Its allies in the US Congress have threatened to impose new sanctions on Iran, even though President Barack Obama has urged them to give diplomacy a chance.

Mark Dubowitz, head of the Foundation for Defense of Democracies in Washington and a proponent of tough sanctions on Iran, said that by providing economic relief, the West will lose future bargaining power.

"The interim deal does nothing over the next 12 months to prevent Iran from proceeding with the nuclear-weapon and ballistic-missile research that are the keys to a deliverable nuclear weapon," he said.

"Ahead of final negotiations, Tehran will be in a stronger position to block peaceful Western efforts to dismantle its military-nuclear programme."

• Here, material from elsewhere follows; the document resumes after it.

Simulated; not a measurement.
{"formula": "NiPtSi2", "space_group": "P2_1/m", "property": "core-level binding energy in X-ray photoemission", "of": {"line": "Ni 2p3/2"}, "method": {"name": "HSE06 without the valence electrons' spin–orbit coupling, with a core electron lifted to the Fermi level on one atom in a supercell of 32 atoms, and the valence electrons relaxed (ΔSCF)", "program": "dft", "known_error": "In our tests without moments, this calculation in HSE06 put 15 measured lines of elements past Ti too low by 0.4 to 2.8 eV, so only differences between one element's crystals should be set against measurements."}, "notes": ["The energies are the calculation's own, with no measured line to set their scale. In the supercell, the DFT code's search for a lower state of the electrons was off. Satellites, vibrations and surfaces are left out."], "values": {"binding_energy_from_the_fermi_level_eV": 851.32, "counted_from": "the Fermi level"}, "structure": {"cell": {"a": 5.298, "b": 3.489, "c": 5.858, "beta": 90.32}, "sites": [["Ni", "2e", 0.0045, 0.25, 0.3078], ["Pt", "2e", 0.5011, 0.25, 0.1994], ["Si", "2e", 0.1608, 0.25, 0.918], ["Si", "2e", 0.7023, 0.25, 0.5812]], "relaxed_in": "r²SCAN", "starting_structure": "an ordered model of a disordered alloy, made by putting other elements into a structure from the Materials Project or the Crystallography Open Database and relaxing it with the learned potential PET-OMat"}, "ground_state": {"method": "r²SCAN", "program": "dft", "energy_above_hull_meV_per_atom": 0, "magnetic_order": "none"}, "notes_on_the_results": {"notes": ["The same calculation in plain r²SCAN gives 856.69 eV. Part of that difference is the core's own, and alike in all of the element's crystals."]}, "run_times": {"this_property": ["HSE06 single point (8 atoms, 240 k-points): 2.3 min on 16 vCPUs (AMD EPYC).", "HSE06 ΔSCF core-level binding energy from a ground state and a spin-polarised core-hole run (32 atoms, 60 k-points): 25 min on 32 vCPUs (AMD EPYC).", "r²SCAN single point (8 atoms, 240 k-points): 10 s on 4 vCPUs (AMD EPYC).", "r²SCAN ΔSCF core-level binding energy from a ground state and a spin-polarised core-hole run (32 atoms, 60 k-points): 2.2 min on 16 vCPUs (AMD EPYC).", "Together these used 15 vCPU-hours."]}}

The U.N. nuclear watchdog will play a key role in checking that Iran implements the deal, but its increased access still falls short of what it says it needs to investigate suspicions that Tehran may have worked on designing an atomic bomb.

It is also a far cry from the wide-ranging inspection powers the International Atomic Energy Agency (IAEA) had in Iraq in the 1990s to unearth and dismantle Saddam Hussein's clandestine nuclear programme after the first Gulf war.

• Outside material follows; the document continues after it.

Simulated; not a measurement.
{"formula": "CsNpO4", "space_group": "P2_1/c", "property": "electric field gradients and quadrupole couplings", "method": {"name": "r²SCAN", "program": "dft", "known_error": "In our tests on 74 crystals, 83 quadrupole couplings of various elements lay typically 10% from the measured ones, and within 25% four times in five, though small ones can be far off."}, "notes": ["The gradients are for atoms at rest. Vzz is the tensor's principal value of largest size. A coupling is the size of eQVzz/h, for the isotope's tabulated quadrupole moment Q (Stone, IAEA, INDC(NDS)-0833, 2021). A site's number counts its element's sites in the structure's order. The gradients are calculated with harder PAW data than usual, which can change the gradients at elements other than Np by about a tenth.", "Spin–orbit coupling is left out, which can move the gradients at and beside Np. In our tests it moved some heavy elements' by next to nothing, and Bi's in Bi₂Se₃ by over half.", "The remaining notes are on the crystal's structure and ground state.", "Where empty 5f levels set the gap, that in r²SCAN can be far narrower than a hybrid functional's, and we haven't tested it against measurement.", "With spin–orbit coupling a gap in r²SCAN is usually too narrow, so it needn't be nearer the real one than the gap without."], "caution": "Some of these results are doubtful; see the notes after them.", "structure": {"cell": {"a": 6.479, "b": 8.29, "c": 8.361, "beta": 91.09}, "sites": [["Cs", "4e", 0.4798, 0.2161, 0.2463], ["Np", "2a", 0, 0, 0], ["Np", "2c", 0, 0, 0.5], ["O", "4e", 0.0698, 0.5135, 0.2293], ["O", "4e", 0.0877, 0.2273, 0.0028], ["O", "4e", 0.2671, 0.5588, 0.5418], ["O", "4e", 0.2683, 0.5456, 0.955]], "relaxed_in": "r²SCAN", "starting_structure": "a guess, made by putting other elements into another crystal's structure, and relaxing or resizing it with learned potentials"}, "values": {"sites": {"Cs": {"Vzz_1e21_V_per_m2": -5.88, "asymmetry": 0.86, "isotope": "133Cs", "quadrupole_coupling_size_MHz": 0.488, "highest_NQR_line_MHz": 0.096}, "Np1": {"Vzz_1e21_V_per_m2": 85.5, "asymmetry": 0.3, "Vzz_axis": "towards a neighbouring O"}, "Np2": {"Vzz_1e21_V_per_m2": 86.0, "asymmetry": 0.28, "Vzz_axis": "towards a neighbouring O"}, "O1": {"Vzz_1e21_V_per_m2": 4.42, "asymmetry": 0.69, "isotope": "17O", "quadrupole_coupling_size_MHz": 2.74, "highest_NQR_line_MHz": 0.763}, "O2": {"Vzz_1e21_V_per_m2": 4.39, "asymmetry": 0.65, "isotope": "17O", "quadrupole_coupling_size_MHz": 2.72, "highest_NQR_line_MHz": 0.761}, "O3": {"Vzz_1e21_V_per_m2": 3.33, "asymmetry": 0.67, "isotope": "17O", "quadrupole_coupling_size_MHz": 2.06, "highest_NQR_line_MHz": 0.576}, "O4": {"Vzz_1e21_V_per_m2": 3.31, "asymmetry": 0.68, "isotope": "17O", "quadrupole_coupling_size_MHz": 2.05, "highest_NQR_line_MHz": 0.572}}}, "ground_state": {"method": "r²SCAN", "program": "dft", "energy_above_hull_meV_per_atom": 0, "magnetic_order": "none"}, "notes_on_the_results": {"notes": ["Where the asymmetry is near 1, Vzz's sign and axis say little."]}, "run_times": {"this_property": ["r²SCAN single point with electric field gradients (24 atoms, 96 k-points, 800 eV cutoff): 2.3 min on 16 vCPUs (Intel Xeon)."]}}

"The accord gives the powers and Iran plenty of flexibility in going about reducing Iran's nuclear threat to a level the world will accept," said proliferation expert Mark Hibbs of the Carnegie Endowment think-tank.

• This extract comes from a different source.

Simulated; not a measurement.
{"formula": "Ca3Cu2O4Br2", "space_group": "I4/mmm", "property": "altermagnetism and spin splitting", "method": {"name": "r²SCAN+U+rVV10 (U = 3 eV on Cu)", "program": "dft", "known_error": "Its classing of a given order agreed with a second analysis for all 137 antiferromagnets in our tests, so it is as sure as the calculated order and structure."}, "notes": ["The remaining notes are on the crystal's structure and ground state.", "In our tests on ten oxides and oxychlorides of divalent Cu, the gap in r²SCAN with a U missed measured ones by 0.4 eV on average, and was from 1.0 too narrow to 0.4 too wide.", "r²SCAN+U+rVV10 can choose the wrong magnetic order, or give one to a crystal that really has none."], "structure": {"cell": {"a": 3.849, "c": 23.355}, "sites": [["Ca", "2a", 0, 0, 0], ["Ca", "4e", 0, 0, 0.1326], ["Cu", "4e", 0, 0, 0.4338], ["O", "8g", 0, 0.5, 0.0676], ["Br", "4e", 0, 0, 0.3077]], "relaxed_in": "r²SCAN+U+rVV10 (U = 3 eV on Cu)", "starting_structure": "a calculated one from the Materials Project"}, "values": {"is_altermagnet": false, "largest_spin_moment_within_a_sphere_μB": 0.57}, "ground_state": {"method": "r²SCAN+U+rVV10", "program": "dft", "energy_above_hull_meV_per_atom": 0, "magnetic_order": "antiferromagnetic"}, "notes_on_the_results": {"notes": ["In the calculated order, spins are opposed in all of the Cu–Cu pairs at 3.09 Å and in all at 3.85 Å. The real crystal's pattern can be another.", "It isn't an altermagnet, since a translation takes one spin's atoms to the other's, which makes the two spins' bands the same at every k-point. None of the orders that were searched is one."]}}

"But it hasn't spelled out how they will work with the IAEA to resolve allegations that Iran has been working on nuclear weapons."

Reaching the final accord will mean overcoming decades of deep-seated mistrust between Iran and the West, and politicians on both sides have warned it will be hugely challenging.

Obama said this month he had "no illusions" about how hard it would be to secure a comprehensive agreement.